Mermaid diagram equivalent:

stateDiagram-v2
    [*] --> SNT: reset
    SNT: Strongly Not Taken / output 0
    WNT: Weakly Not Taken / output 0
    WT: Weakly Taken / output 1
    ST: Strongly Taken / output 1

    SNT --> SNT: 0
    SNT --> WNT: 1
    WNT --> SNT: 0
    WNT --> WT: 1
    WT --> WNT: 0
    WT --> ST: 1
    ST --> WT: 0
    ST --> ST: 1

Question 3(ii) 5 pts OCR

Complete the timing diagram for the 2-bit saturating counter branch predictor given the supplied reset and branch_taken waveform.

The handwritten counter-state sequence is:

XX -> 00 -> 00 -> 01 -> 10 -> 11 -> 10 -> 01

predict_taken is 1 when the counter state is 10 or 11, and 0 otherwise.

Reading the handwritten waveform: before reset deasserts, the counter is unknown (XX). Reset clamps it to STRONGLY_NOT_TAKEN (00). Each subsequent rising edge of the clock advances the state per the FSM in 3(i) using that cycle’s branch_taken:

Cycle	`branch_taken`	Next state	`predict_taken`
reset	—	`00`	0
1	0	`00`	0
2	1	`01`	0
3	1	`10`	1
4	1	`11`	1
5	0	`10`	1
6	0	`01`	0

So the state trace is XX → 00 → 00 → 01 → 10 → 11 → 10 → 01, and predict_taken is high only while the state is 10 or 11, matching the 2-bit counter semantics.

Question 4(a) 5 pts

Performance. A program has 20% sequential and 80% parallel work. An accelerator speeds up the parallel part by 4x. Compute the overall speedup.

Using Amdahl’s law:

Speedup = 1 / (sequential_fraction + parallel_fraction / accelerator_speedup)
        = 1 / (0.2 + 0.8 / 4)
        = 1 / 0.4
        = 2.5x

As percent improvement over baseline:

(2.5 - 1) * 100% = 150% faster

Question 4(b) 5 pts

A program has 40% sequential and 60% parallel work. An accelerator speeds up the parallel part by 6x. Compute the overall speedup.

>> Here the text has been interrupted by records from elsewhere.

Relaxed structures: P-6m2 WN(0001) on R-3m Bi2Te3(0001)

7 cells of WN(0001) on 3 of Bi2Te3(0001), with [41-50] along [10-10]; the film is strained by +1.1% and +1.1% in the plane and −0.7% along its normal. The learned potential PET-MAD placed the film on the substrate, for up to three pairs of terminations. DFT then relaxed up to 6 Å on each side of the interface, with the rest of the substrate held and the rest of the film rigid, and the same atoms of each slab alone.

The interface (18 Bi, 28 N, 27 Te and 28 W atoms), relaxed in r2SCAN+rVV10:
101
Lattice="0 7.6092 0 -6.5898 -3.8046 0 0 0 56" pbc="T T F"
Te -6.583 -3.8 7.551
Te -4.386 0.005 7.551
Te -2.189 3.81 7.551
Bi -4.386 -2.531 9.258
Bi -6.583 1.273 9.258
Bi -2.19 1.273 9.258
Te -6.586 -1.264 11.322
Te -2.193 -1.264 11.322
Te -4.39 2.54 11.322
Bi -4.393 0 13.359
Bi 0 0 13.359
Bi -2.197 3.805 13.359
Te -4.393 -2.536 15.078
Te -2.197 1.268 15.078
Te 0 5.073 15.078
Te -2.197 -1.268 18.09
Te -4.393 2.536 18.09
Te 0 2.536 18.09
Bi -4.393 0 19.809
Bi 0 0 19.809
Bi -2.197 3.805 19.809
Te -4.393 -2.536 21.848
Te -2.197 1.268 21.848
Te 0 5.073 21.848
Bi -2.197 -1.268 23.886
Bi -4.393 2.536 23.886
Bi 0 2.536 23.886
Te -4.393 0 25.605
Te 0 0 25.605
Te -2.197 3.805 25.605
Te -4.393 -2.536 28.617
Te -2.197 1.268 28.617
Te 0 5.073 28.617
Bi -2.197 -1.268 30.336
Bi -4.393 2.536 30.336
Bi 0 2.536 30.336
Te -4.447 0.057 32.44
Te -2.213 3.726 32.445
Te -6.512 3.828 32.445
Bi -2.224 1.189 34.424
Bi -4.324 5.079 34.398
Bi -0.037 5.108 34.406
Te -4.398 2.534 36.01
Te -6.586 -1.285 36.551
Te -2.191 6.323 36.554
W -4.392 2.526 38.707
W -6.246 -2.908 38.801
W -5.346 -0.17 38.795
W -2.518 0.342 38.797
W -1.579 3.042 38.797
W -3.435 5.242 38.797
W -0.629 5.797 38.795
N -5.016 -1.824 40.206
N -4.082 0.915 40.197
N -1.257 1.437 40.205
N -5.939 3.061 40.201
N -3.147 3.599 40.2
N -0.308 4.16 40.201
N -2.193 6.328 40.23
W -6.274 -2.908 41.603
W -5.331 -0.19 41.602
W -2.517 0.358 41.609
W -4.387 2.526 41.609
W -1.564 3.075 41.601
W -3.45 5.235 41.609
W -0.614 5.79 41.609
N -5.022 -1.825 43.034
N -4.078 0.887 43.033
N -1.254 1.439 43.036
N -5.965 3.072 43.038
N -3.13 3.613 43.037
N -0.311 4.154 43.033
N -2.196 6.329 43.035
W -6.275 -2.908 44.457
W -5.333 -0.191 44.457
W -2.509 0.353 44.457
W -4.392 2.527 44.457
W -1.568 3.071 44.457
W -3.451 5.244 44.457
W -0.626 5.788 44.457
N -5.021 -1.823 45.812
N -4.079 0.895 45.812
N -1.255 1.438 45.812
N -5.962 3.069 45.812
N -3.138 3.613 45.812
N -0.314 4.156 45.812
N -2.196 6.33 45.812
W -6.281 -2.912 47.356
W -5.339 -0.194 47.356
W -2.515 0.349 47.356
W -4.398 2.523 47.356
W -1.574 3.067 47.356
W -3.457 5.241 47.356
W -0.633 5.784 47.356
N -5.027 -1.826 48.47
N -4.086 0.892 48.47
N -1.261 1.435 48.47
N -5.968 3.066 48.47
N -3.144 3.609 48.47
N -0.32 4.153 48.47
N -2.203 6.327 48.47

The strained slab of P-6m2 WN(0001) alone (28 N and 28 W atoms), relaxed in r2SCAN+rVV10:
56
Lattice="0 7.6092 0 -6.5898 -3.8046 0 0 0 23.04" pbc="T T F"
W -6.286 -2.926 6.684
W -5.345 -0.208 6.684
W -2.52 0.334 6.684
W -4.404 2.508 6.684
W -1.58 3.052 6.683
W -3.462 5.226 6.684
W -0.638 5.77 6.683
N -5.032 -1.841 8.085
N -4.091 0.877 8.085
N -1.267 1.42 8.085
N -5.974 3.051 8.085
N -3.149 3.594 8.085
N -0.325 4.138 8.085
N -2.208 6.312 8.085
W -6.282 -2.919 9.476
W -5.341 -0.202 9.476
W -2.517 0.342 9.476
W -4.399 2.516 9.476
W -1.575 3.059 9.476
W -3.458 5.234 9.476
W -0.634 5.777 9.476
N -5.025 -1.834 10.917
N -4.083 0.884 10.917
N -1.259 1.427 10.917
N -5.966 3.058 10.917
N -3.142 3.601 10.917
N -0.318 4.145 10.917
N -2.2 6.319 10.917
W -6.277 -2.913 12.334
W -5.336 -0.196 12.334
W -2.511 0.348 12.334
W -4.394 2.522 12.334
W -1.57 3.065 12.334
W -3.453 5.239 12.334
W -0.629 5.783 12.334
N -5.023 -1.828 13.689
N -4.081 0.89 13.689
N -1.257 1.433 13.689
N -5.964 3.064 13.689
N -3.14 3.607 13.689
N -0.316 4.151 13.689
N -2.199 6.325 13.689
W -6.283 -2.917 15.233
W -5.342 -0.2 15.233
W -2.517 0.344 15.233
W -4.4 2.518 15.233
W -1.576 3.062 15.233
W -3.459 5.236 15.233
W -0.635 5.779 15.233
N -5.029 -1.831 16.348
N -4.088 0.887 16.348
N -1.263 1.43 16.348
N -5.971 3.061 16.348
N -3.146 3.604 16.348
N -0.322 4.148 16.348
N -2.205 6.322 16.348

The interface (18 Bi, 28 N, 27 Te and 28 W atoms), relaxed in r2SCAN+rVV10:
101
Lattice="0 7.6092 0 -6.5898 -3.8046 0 0 0 53.76" pbc="T T F"
Te -6.583 -3.8 6.501
Te -4.386 0.005 6.501
Te -2.189 3.81 6.501
Bi -4.386 -2.531 8.209
Bi -6.583 1.273 8.209
Bi -2.19 1.273 8.209
Te -6.586 -1.264 10.273
Te -2.193 -1.264 10.273
Te -4.39 2.54 10.273
Bi -4.393 0 12.309
Bi 0 0 12.309
Bi -2.197 3.805 12.309
Te -4.393 -2.536 14.028
Te -2.197 1.268 14.028
Te 0 5.073 14.028
Te -2.197 -1.268 17.041
Te -4.393 2.536 17.041
Te 0 2.536 17.041
Bi -4.393 0 18.76
Bi 0 0 18.76
Bi -2.197 3.805 18.76
Te -4.393 -2.536 20.798
Te -2.197 1.268 20.798
Te 0 5.073 20.798
Bi -2.197 -1.268 22.836
Bi -4.393 2.536 22.836
Bi 0 2.536 22.836
Te -4.393 0 24.555
Te 0 0 24.555
Te -2.197 3.805 24.555
Te -4.393 -2.536 27.568
Te -2.197 1.268 27.568
Te 0 5.073 27.568
Bi -2.197 -1.268 29.287
Bi -4.393 2.536 29.287
Bi 0 2.536 29.287
Te -4.433 0.021 31.327
Te -2.186 3.743 31.329
Te -6.531 3.832 31.329
Bi -6.512 1.229 33.413
Bi -2.186 1.335 33.408
Bi -4.444 5.028 33.406
Te -6.576 -1.275 35.069
Te -4.376 2.529 35.074
Te -2.17 6.329 35.292
N -2.128 6.307 37.499
N -4.955 -1.845 37.587
N -4.014 0.875 37.592
N -1.177 1.418 37.59
N -5.882 3.045 37.592
N -3.069 3.579 37.593
N -0.242 4.124 37.589
W -6.202 -2.936 38.736
W -5.263 -0.216 38.737
W -2.44 0.343 38.732
W -4.321 2.499 38.748
W -1.499 3.043 38.739
W -3.394 5.209 38.73
W -0.543 5.754 38.728
N -4.956 -1.852 40.223
N -4.007 0.869 40.229
N -1.182 1.416 40.225
N -5.891 3.038 40.228
N -3.07 3.585 40.229
N -0.241 4.125 40.225
N -2.126 6.304 40.17
W -6.21 -2.944 41.607
W -5.263 -0.227 41.606
W -2.436 0.311 41.599
W -4.325 2.494 41.609
W -1.5 3.041 41.608
W -3.378 5.22 41.598
W -0.569 5.756 41.598
N -4.956 -1.863 43.013
N -4.014 0.854 43.013
N -1.19 1.398 43.013
N -5.897 3.028 43.013
N -3.073 3.572 43.013
N -0.249 4.115 43.013
N -2.131 6.29 43.013
W -6.218 -2.954 44.458
W -5.277 -0.236 44.458
W -2.453 0.307 44.458
W -4.335 2.482 44.458
W -1.511 3.025 44.458
W -3.394 5.199 44.458
W -0.57 5.743 44.458
N -4.962 -1.867 45.817
N -4.021 0.85 45.817
N -1.196 1.394 45.817
N -5.903 3.024 45.817
N -3.079 3.568 45.817
N -0.255 4.111 45.817
N -2.138 6.286 45.817
W -6.219 -2.952 47.24
W -5.278 -0.234 47.24
W -2.454 0.309 47.24
W -4.337 2.483 47.24
W -1.512 3.027 47.24
W -3.395 5.201 47.24
W -0.571 5.744 47.24

The strained slab of P-6m2 WN(0001) alone (28 N and 28 W atoms), relaxed in r2SCAN+rVV10:
56
Lattice="0 7.6092 0 -6.5898 -3.8046 0 0 0 23.04" pbc="T T F"
N -4.93 -1.855 6.703
N -3.989 0.863 6.703
N -1.165 1.407 6.704
N -5.872 3.037 6.703
N -3.048 3.58 6.704
N -0.223 4.124 6.704
N -2.106 6.298 6.704
W -6.186 -2.943 7.809
W -5.245 -0.225 7.81
W -2.42 0.319 7.809
W -4.303 2.492 7.809
W -1.479 3.036 7.811
W -3.361 5.21 7.81
W -0.537 5.753 7.81
N -4.932 -1.856 9.339
N -3.991 0.861 9.339
N -1.166 1.405 9.339
N -5.873 3.035 9.339
N -3.049 3.579 9.339
N -0.225 4.122 9.339
N -2.108 6.297 9.339
W -6.19 -2.945 10.704
W -5.248 -0.228 10.704
W -2.424 0.316 10.704
W -4.307 2.49 10.704
W -1.483 3.033 10.704
W -3.365 5.208 10.704
W -0.541 5.751 10.704
N -4.938 -1.866 12.118
N -3.996 0.852 12.118
N -1.172 1.395 12.118
N -5.879 3.026 12.118
N -3.055 3.57 12.118
N -0.231 4.113 12.118
N -2.113 6.287 12.118
W -6.2 -2.956 13.563
W -5.259 -0.239 13.563
W -2.435 0.305 13.563
W -4.317 2.479 13.563
W -1.493 3.023 13.563
W -3.376 5.197 13.563
W -0.552 5.74 13.563
N -4.944 -1.87 14.923
N -4.003 0.848 14.923
N -1.179 1.391 14.923
N -5.885 3.022 14.923
N -3.061 3.566 14.923
N -0.237 4.109 14.923
N -2.12 6.283 14.923
W -6.201 -2.954 16.345
W -5.26 -0.237 16.345
W -2.436 0.307 16.345
W -4.319 2.481 16.345
W -1.494 3.025 16.345
W -3.377 5.199 16.345
W -0.553 5.742 16.345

Speedup = 1 / (0.4 + 0.6 / 6)
        = 1 / 0.5
        = 2.0x

As percent improvement over baseline:

(2.0 - 1) * 100% = 100% faster

Question 4(c) 5 pts

Which program has better area computing efficiency? Assumptions:

Both programs have the same baseline area without accelerators.
Accelerator A gives 2.5x speedup with 150% area increase, so total area is 2.5x baseline.
Accelerator B gives 2.0x speedup with 100% area increase, so total area is 2.0x baseline.

Area computing efficiency can be compared as:

ACE = speedup / area_factor

For program A:

ACE_A = 2.5 / 2.5 = 1

For program B:

ACE_B = 2.0 / 2.0 = 1

Answer: Programs A and B have the same area computing efficiency.